1

I have a v1 Azure Function that is triggered by a message being written to the Azure Storage message queue.

The Azure Function needs to perform multiple updates to SharePoint Online. Occasionally these operations fail. This results in the message being returned to the queue and being reprocessed.

When I developed the function, I didn't consider that it might partially complete and then restart. I've done a little research and it sounds like I need to modify it to be re-entrant.

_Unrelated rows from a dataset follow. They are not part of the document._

Relaxed structures from a DFT study of F on O's site in amorphous In-Ga oxide (In:Ga = 1:1)

They can include metastable forms and reference structures, such as a clean host or a free molecule. Learned potentials proposed many of the starting structures, and made any amorphous part.

A periodic cell (FGa36In36O107, charge +1), relaxed in r2SCAN:
180
Lattice="13.2311 0 0 0 13.2311 0 0 0 13.2311" pbc="T T T"
In 3.014 0.659 0.006
Ga 0.871 3.399 0.049
O 8.41 9.648 0.02
O 9.231 5.127 0.244
In 11.259 1.084 0.268
O 6.87 6.833 0.284
O 6.82 3.962 0.361
In 4.794 10.456 0.376
In 11.022 4.244 0.865
O 12.54 5.566 0.937
O 4.286 8.476 0.86
O 12.747 2.593 1.027
O 1.872 4.533 1.051
O 9.255 11.94 1.075
Ga 7.752 5.407 1.213
Ga 0.211 9.174 1.204
O 4.635 5.645 1.271
O 1.797 7.557 1.323
O 6.249 11.375 1.428
O 12.373 13.067 1.409
In 6.056 2.319 1.481
O 11.807 10.136 1.631
O 2.044 0.685 1.849
O 9.863 1.494 1.86
In 7.985 10.37 1.958
Ga 3.419 4.529 2.053
In 5.588 7.325 2.097
O 1.556 9.992 2.181
O 7.159 0.812 2.286
O 4.187 2.882 2.287
Ga 2.967 8.786 2.327
In 0.755 5.994 2.397
O 4.306 0.051 2.545
Ga 8.989 13.156 2.47
Ga 11.972 11.69 2.64
In 0.171 1.153 2.731
O 3.993 10.37 2.728
In 2.446 11.878 2.654
O 7.231 6.078 2.824
O 12.868 7.986 2.759
Ga 11.058 8.764 2.791
Ga 6.026 12.636 2.788
O 10.333 4.118 2.858
O 9.329 9.3 2.987
F 6.979 3.529 3.143
O 6.648 8.836 3.227
Ga 3.341 1.524 3.251
O 10.286 6.998 3.337
Ga 10.382 2.375 3.386
O 2.496 5.249 3.481
O 7.852 11.966 3.514
O 0.371 12.209 3.527
O 4.009 7.778 3.633
O 10.525 12.468 3.554
O 1.678 2.182 3.938
O 12.792 5.371 4.017
Ga 10.973 5.462 3.986
In 8.424 7.753 4.046
O 11.963 1.811 4.157
O 11.761 9.905 4.232
Ga 6.657 4.99 4.319
In 5.154 9.818 4.389
Ga 13.224 8.661 4.472
O 5.52 12.001 4.63
O 9.324 1.6 4.719
Ga 3.382 6.311 4.709
O 4.864 5.002 4.75
O 2.616 12.398 4.765
O 1.503 7.178 4.934
O 4.275 1.546 4.965
O 1.208 9.819 5.162
In 10.973 0.219 5.344
O 7.619 6.266 5.31
Ga 1 11.642 5.344
Ga 4.173 12.982 5.509
Ga 1.413 2.739 5.632
In 7.471 12.006 5.563
O 10.526 4.801 5.675
Ga 0.138 6.032 5.651
O 6.999 3.657 5.793
O 12.265 7.689 5.791
Ga 8.082 2.15 5.917
O 9.261 8.618 5.852
In 4.734 3.316 6.035
In 10.725 10.132 5.959
O 12.6 12.283 6.043
O 3.953 9.722 6.099
O 0.164 3.991 6.244
O 6.777 10.084 6.206
O 7.111 0.703 6.387
O 9.485 11.903 6.396
O 3.545 6.8 6.547
In 2.275 8.541 6.451
In 8.662 5.052 6.572
O 2.725 3.533 6.703
O 1.381 1.343 6.929
In 11.465 3.297 6.882
Ga 8.008 8.908 7.112
O 11.632 1.248 7.151
O 9.257 2.978 7.229
O 1.494 11.55 7.344
O 4.464 12.783 7.315
Ga 13.227 0.204 7.387
O 0.358 6.368 7.471
O 11.931 9.883 7.644
Ga 12.547 7.96 7.66
In 5.204 9.439 7.652
O 4.661 2.443 8.016
O 6.659 8.022 7.96
Ga 2.769 2.059 8.142
O 1.032 8.867 8.122
In 6.015 0.728 8.238
In 0.867 4.557 8.287
Ga 3.857 6.322 8.313
Ga 8.983 11.736 8.253
O 8.654 5.867 8.372
O 8.879 9.857 8.414
O 5.438 5.342 8.519
Ga 0.233 10.753 8.583
O 7.268 12.216 8.579
In 3.083 11.99 8.684
O 12.067 4.082 8.752
O 7.047 2.534 8.941
O 11.252 7.638 8.944
Ga 8.863 2.669 9.021
O 3.829 8.116 8.979
O 13.06 12.601 9.028
O 2.572 5.387 9.187
O 10.434 11.72 9.29
O 2.614 0.647 9.392
O 1.663 2.923 9.449
Ga 5.734 3.756 9.422
O 4.817 10.56 9.369
In 7.01 6.577 9.462
In 10.665 9.592 9.545
O 9.468 1.052 9.65
In 10.111 6.142 9.812
In 11.4 0.117 10.05
In 1.728 8.65 10.091
O 1.96 10.85 10.059
O 9.599 3.881 10.165
O 12.827 9.701 10.176
O 5.502 0.249 10.297
In 6.38 11.591 10.432
Ga 1.306 1.299 10.649
O 8.651 7.498 10.577
Ga 4.708 8.955 10.6
O 12.665 1.619 10.775
O 4.721 3.135 10.832
In 11.789 3.561 10.791
O 6.903 4.796 10.828
In 2.635 4.151 10.946
O 5.814 7.488 10.98
Ga 8.736 0.506 11.288
O 11.254 5.548 11.377
O 1.313 7.11 11.362
Ga 5.673 1.644 11.475
O 8.097 12.035 11.482
O 3.197 9.041 11.632
O 10.611 10.232 11.638
O 0.444 4.353 11.721
O 7.563 1.829 11.805
O 5.883 10.017 11.771
O 3.68 5.624 11.898
Ga 1.882 11.351 11.893
O 1.509 13.151 11.877
In 8.501 3.761 11.995
Ga 12.342 9.781 11.994
O 10.392 13.177 11.987
In 7.499 8.293 12.091
O 2.114 2.395 12.21
In 12.866 6.395 12.28
In 5.604 5.397 12.431
O 10.551 2.881 12.533
Ga 9.356 11.18 12.627
In 2.893 7.283 12.806
O 0.598 10.447 12.818
O 4.985 1.333 13.126
O 12.436 8.278 13.065
O 3.27 11.724 13.13

A periodic cell (FGa36In36O107, charge +1), relaxed in HSE06:
180
Lattice="13.2311 0 0 0 13.2311 0 0 0 13.2311" pbc="T T T"
In 3.008 0.662 0.001
Ga 0.873 3.411 0.046
O 8.368 9.641 0
In 11.258 1.111 0.272
O 9.207 5.103 0.263
O 6.846 6.815 0.278
O 6.8 3.945 0.363
In 4.784 10.456 0.357
In 11.021 4.269 0.869
O 12.544 5.574 0.926
O 4.288 8.483 0.861
O 12.758 2.594 1.019
O 1.861 4.516 1.086
O 9.232 11.918 1.059
Ga 7.718 5.391 1.214
Ga 0.197 9.19 1.21
O 4.648 5.626 1.294
O 1.811 7.537 1.326
O 12.37 13.088 1.399
In 6.04 2.307 1.481
O 6.226 11.333 1.454
O 11.81 10.14 1.658
O 2.055 0.668 1.844
O 9.85 1.48 1.853
In 7.977 10.361 1.948
Ga 3.416 4.527 2.067
In 5.573 7.32 2.104
O 1.573 9.995 2.134
O 7.14 0.796 2.266
O 4.186 2.876 2.296
Ga 2.966 8.78 2.32
In 0.757 5.994 2.398
Ga 8.984 13.139 2.449
O 4.301 0.036 2.564
Ga 11.979 11.713 2.618
In 0.188 1.157 2.709
In 2.444 11.869 2.672
O 7.215 6.075 2.822
O 12.874 7.997 2.766
Ga 11.055 8.76 2.809
O 3.973 10.362 2.752
Ga 6.019 12.622 2.785
O 10.368 4.106 2.859
O 9.303 9.229 2.907
F 6.984 3.531 3.134
Ga 3.346 1.515 3.257
O 6.633 8.816 3.251
Ga 10.384 2.36 3.372
O 10.298 6.988 3.377
O 2.498 5.255 3.491
O 7.854 11.962 3.506
O 0.377 12.2 3.515
O 10.526 12.465 3.537
O 3.999 7.765 3.623
O 1.684 2.157 3.947
Ga 10.982 5.448 4.003
O 12.801 5.386 4.026
In 8.422 7.731 4.036
O 11.969 1.782 4.11
Ga 6.66 4.976 4.323
O 11.724 9.871 4.263
In 5.149 9.816 4.382
Ga 13.203 8.653 4.492
O 5.528 11.993 4.631
O 9.346 1.608 4.729
Ga 3.386 6.311 4.717
O 4.873 4.994 4.772
O 2.619 12.386 4.773
O 4.283 1.535 4.966
O 1.499 7.18 4.957
O 1.196 9.815 5.157
In 10.994 0.215 5.31
O 7.651 6.231 5.294
Ga 1.003 11.637 5.347
In 7.48 12.007 5.549
Ga 4.179 12.973 5.509
Ga 1.419 2.729 5.636
O 10.53 4.787 5.688
Ga 0.144 6.033 5.665
O 7.007 3.638 5.791
O 12.268 7.68 5.816
O 9.222 8.634 5.829
Ga 8.101 2.143 5.929
In 4.741 3.298 6.029
In 10.701 10.109 5.983
O 12.625 12.309 6.034
O 3.971 9.68 6.089
O 0.175 3.982 6.25
O 6.773 10.117 6.235
O 7.138 0.689 6.398
In 2.271 8.549 6.447
O 9.487 11.892 6.389
In 8.669 5.045 6.583
O 3.529 6.796 6.554
O 2.741 3.509 6.696
O 1.379 1.345 6.938
In 11.471 3.308 6.895
O 11.626 1.266 7.099
Ga 7.998 8.932 7.111
O 9.257 2.986 7.245
O 1.512 11.509 7.349
O 4.461 12.791 7.318
Ga 13.205 0.236 7.379
O 0.323 6.339 7.49
O 11.937 9.887 7.638
Ga 12.549 7.95 7.679
In 5.202 9.437 7.652
O 4.674 2.437 8.006
O 6.666 8.037 7.964
Ga 2.782 2.06 8.139
O 1.033 8.844 8.123
In 6.023 0.727 8.237
Ga 8.987 11.744 8.245
In 0.869 4.547 8.294
Ga 3.849 6.329 8.317
O 8.648 5.855 8.382
O 8.916 9.864 8.389
O 5.429 5.353 8.546
Ga 0.231 10.761 8.567
O 7.285 12.232 8.606
In 3.074 11.999 8.679
O 12.088 4.044 8.759
O 7.049 2.537 8.951
Ga 8.864 2.68 9.035
O 11.236 7.663 8.954
O 3.829 8.124 8.974
O 13.042 12.607 8.999
O 2.566 5.39 9.191
O 10.429 11.742 9.295
O 2.609 0.649 9.383
O 1.69 2.932 9.45
Ga 5.743 3.761 9.429
O 4.829 10.565 9.354
In 7.001 6.581 9.459
In 10.687 9.627 9.534
O 9.487 1.072 9.66
In 10.093 6.172 9.824
In 11.408 0.125 10.063
In 1.733 8.67 10.087
O 1.974 10.86 10.064
O 9.596 3.891 10.182
O 12.83 9.726 10.166
O 5.516 0.26 10.297
In 6.379 11.607 10.436
Ga 1.314 1.321 10.646
O 8.623 7.475 10.592
Ga 4.71 8.975 10.588
O 12.673 1.635 10.747
O 4.726 3.139 10.831
In 11.792 3.576 10.797
O 6.89 4.804 10.847
In 2.639 4.161 10.945
O 5.816 7.515 10.963
Ga 8.748 0.513 11.286
O 11.276 5.572 11.345
O 1.301 7.144 11.364
Ga 5.679 1.651 11.476
O 8.102 12.047 11.479
O 3.203 9.033 11.619
O 10.608 10.233 11.633
O 0.449 4.366 11.724
O 7.572 1.835 11.802
O 5.866 10.045 11.762
In 10.369 9.122 8.514
O 12.087 0.945 8.559
O 7.625 11.827 8.633
Zn 5.76 4.64 8.652
Ga 8.52 5.19 8.829
O 6.882 6.184 8.756
O 10.493 11.228 8.779
O 7.492 3.611 8.913
Ga 2.951 7.025 8.904
O 1.425 8.09 8.965
Zn 0.793 4.663 9.271
O 4.133 10.883 9.372
O 0.865 11.749 9.449
Ga 12.673 7.521 9.561
Ga 6.504 12.92 9.745
In 2.91 12.556 9.818
O 6.28 8.697 9.914
O 4.706 3.552 10.024
O 4.784 0.781 10.117
O 1.569 1.494 10.088
O 10.323 3.706 10.101
Zn 8.217 10.709 10.124
O 9.07 8.98 10.246
O 11.906 9.019 10.325
O 8.991 6.009 10.41
In 12.636 0.448 10.526
O 12.804 5.949 10.509
O 3.764 6.528 10.479
Zn 0.421 10.245 10.495
Ga 5.237 10.059 10.569
O 7.42 1.199 10.785
Ga 3.699 4.737 10.95
O 1.868 4.324 10.96
In 7.656 7.497 10.973
O 6.456 11.406 11.007
In 8.818 2.645 11.081
O 10.598 1.096 11.309
In 10.745 5.379 11.402
In 5.644 2.24 11.598
O 12.009 11.629 11.644
O 7.086 3.77 11.813
O 4.067 9.311 11.795
In 10.33 9.19 11.912
O 9.066 11.184 11.906
O 2.906 12.305 11.917
In 1.747 2.448 11.992
Ga 0.846 5.451 12.183
Ga 10.355 12.375 12.162
O 1.205 9.922 12.271
O 10.874 7.193 12.434
O 0.099 1.316 12.518
O 6.37 6.722 12.512
In 4.113 7.215 12.507
Ga 2.907 10.543 12.517
O 3.678 2.424 12.733
O 4.272 5.021 12.69
O 12.186 4.67 12.781
Zn 7.251 11.894 12.821
O 1.82 6.866 12.885

A periodic cell (24 Ga, 1 H, 24 In, 96 O and 24 Zn atoms, charge -1), relaxed in HSE06:
169
Lattice="12.9229 0 0 0 12.9229 0 0 0 12.9229" pbc="T T T"
O 5.777 0.741 0.102
Ga 11.213 1.945 0.093
O 8.519 8.355 0.057
O 9.694 2.936 0.17
Ga 7.032 5.043 0.214
Ga 12.785 10.767 0.231
O 8.848 5.529 0.614
In 3.793 0.471 0.681
O 1.563 4.033 0.664
O 11.309 9.846 0.683
O 10.912 0.16 0.909
Ga 9.698 7.135 0.934
O 6.482 10.439 1.053
Ga 3.346 4.204 1.19
O 8.114 0.008 1.313
O 4.713 8.156 1.3
In 6.804 8.382 1.268
O 3.429 11.116 1.273
O 0.425 11.771 1.582
Ga 0.137 0.678 1.667
O 12.095 2.341 1.71
O 6.941 3.838 1.679
Zn 6.618 1.08 1.838
Ga 1.765 6.941 1.826
O 2.05 0.891 1.927
In 9.184 3.938 1.957
In 12.807 4.356 1.967
Ga 5.136 11.039 2.087
O 3.227 5.871 2.18
Ga 9.641 12.843 2.267
O 10.41 7.681 2.5
O 5.006 12.821 2.481
O 2.2 8.54 2.645
Zn 10.911 9.601 2.586
Zn 2.129 11.793 2.559
O 7.19 7.081 2.746
O 3.628 3.308 2.784
O 0.389 6.254 2.815
Ga 4.014 8.399 2.95
O 10.951 4.497 2.95
O 10.06 11.323 3.175
O 9.606 1.421 3.382
O 4.768 9.99 3.518
O 12.697 0.673 3.561
Ga 6.737 3.672 3.566
O 6.538 1.813 3.673
In 2.119 2.164 3.708
Zn 3.83 5.024 3.829
Zn 11.013 6.335 3.806
In 11.445 2.347 3.874
O 0.489 3.399 3.872
O 8.474 4.208 3.908
O 12.266 9.857 4.085
Zn 1.265 9.372 4.156
Zn 5.067 0.607 4.331
O 5.684 4.917 4.32
Ga 6.326 6.662 4.263
O 1.707 11.283 4.308
O 4.597 7.433 4.382
O 7.734 9.606 4.631
In 12.555 11.934 4.705
O 3.259 0.99 4.843
Zn 8.179 1.251 4.758
Zn 0.961 6.326 4.758
Zn 9.041 11.039 4.77
Zn 5.898 10.135 5.07
O 10.215 7.485 5.345
O 2.741 5.505 5.384
O 12.233 5.679 5.481
O 1.584 8.026 5.536
Zn 9.276 3.918 5.648
Ga 8.531 8.279 5.644
Zn 11.281 9.191 5.601
O 5.071 12.039 5.628
O 8.123 12.479 5.794
O 11.066 2.94 5.855
Zn 12.873 3.888 5.927
O 7.105 7.097 5.853
Zn 3.417 7.376 5.896
H 9.879 10.042 5.938
O 7.845 2.667 6.014
In 2.823 12.22 5.983
O 11.057 12.257 6.121
O 1.743 3.025 6.376
O 0.781 12.807 6.46
Ga 2.888 4.379 6.828
Zn 10.927 6.256 6.797
O 2.54 10.413 6.925
Zn 6.484 11.962 6.95
O 5.897 9.847 7.008
Zn 1.196 9.076 7.179
O 12.289 9.691 7.23
O 4.547 3.766 7.335
O 9.691 4.813 7.434
O 8.622 8.564 7.493
In 9.433 12.473 7.471
Ga 7.68 2.215 7.733
O 4.113 7.744 7.69
Zn 4.121 9.872 7.739
In 1.048 1.604 7.768
In 6.563 8.036 7.818
In 12.361 11.769 7.774
O 2.989 0.636 7.899
O 6.282 1.02 7.948
O 12.778 3.554 8.092
O 9.302 1.484 8.214
In 10.862 2.836 8.198
O 2.301 5.396 8.276
In 4.478 1.98 8.372
O 11.328 7.249 8.364
In 10.364 9.124 8.511
O 12.099 0.938 8.585
Zn 5.754 4.635 8.643
O 7.633 11.849 8.633
O 6.875 6.184 8.723
Ga 8.503 5.193 8.817
O 10.473 11.22 8.761
O 7.483 3.618 8.887
Ga 2.938 7.026 8.908
O 1.416 8.092 8.963
Zn 0.783 4.666 9.272
O 4.133 10.879 9.399
O 0.875 11.755 9.455
Ga 12.667 7.531 9.558
Ga 6.517 0.006 9.751
In 2.921 12.561 9.825
O 6.293 8.688 9.919
O 4.697 3.558 10.036
O 4.795 0.783 10.113
O 1.573 1.492 10.104
O 10.302 3.696 10.129
Zn 8.256 10.737 10.115
O 9.079 8.988 10.247
O 11.91 9.029 10.323
O 8.983 6.013 10.395
In 12.654 0.453 10.541
O 12.791 5.958 10.502
O 3.742 6.528 10.485
Zn 0.442 10.238 10.487
Ga 5.262 10.058 10.572
O 7.418 1.227 10.774
O 1.852 4.329 10.97
Ga 3.682 4.739 10.955
In 7.674 7.508 10.982
O 6.479 11.406 11.004
In 8.817 2.645 11.133
O 10.602 1.095 11.332
In 10.745 5.387 11.381
In 5.636 2.245 11.592
O 12.033 11.642 11.645
O 7.084 3.76 11.826
O 4.097 9.314 11.805
In 10.338 9.189 11.901
O 9.099 11.182 11.905
O 2.928 12.302 11.914
In 1.736 2.461 11.994
Ga 0.832 5.46 12.186
Ga 10.382 12.372 12.172
O 1.232 9.925 12.256
O 10.85 7.195 12.404
O 0.098 1.334 12.516
O 6.38 6.716 12.502
In 4.12 7.215 12.498
Ga 2.93 10.544 12.51
O 3.655 2.427 12.726
O 4.251 5.033 12.69
O 12.172 4.698 12.784
Zn 7.278 11.857 12.827
O 1.812 6.864 12.891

Is there a design pattern that I should follow to cater for this without having to add a lot of checks to determine if an operation has already been carried out by a previous execution? Alternatively, is there any Azure functionality that can help (beyond the existing message retries and poison queue)

Ivan Wilson
  • 403
  • 3
  • 12
  • You could use manual completion of the message, cloning the original message and adding properties to say which parts of the original message passed. Complete the original message and send the cloned message back to the queue. When the cloned message is resent to the queue (after a suitable delay perhaps), you can check the properties to see which operations not to repeat. – codebrane Apr 07 '22 at 09:21

1 Answers1

0

It sounds like you will need to do some re-engineering. Our team had a similar issue and wrote a home-grown solution years ago. But we eventually scrapped our solution and went with Azure Durable Functions.

Not gonna lie - this framework has some complexity and it took me a bit to wrap my head around it. Check out the function chaining pattern.

We have processing that requires multiple steps that all must be completed. We're spanning multiple data stores (Updating Cosmos Db, Azure SQL, Blob Storage, etc), so there's no support for distributed transactions across multiple PaaS offerings. Durable Functions will allow you to break your process up into discrete steps. If a step fails, an orchestrator will re-run that step based on a retry policy.

So in a nutshell, we use Durable Task Activity functions to attempt each step. If the step fails due to what we think is a transient error, we retry. If it's an unrecoverable error, we don't retry.

Rob Reagan
  • 7,313
  • 3
  • 20
  • 49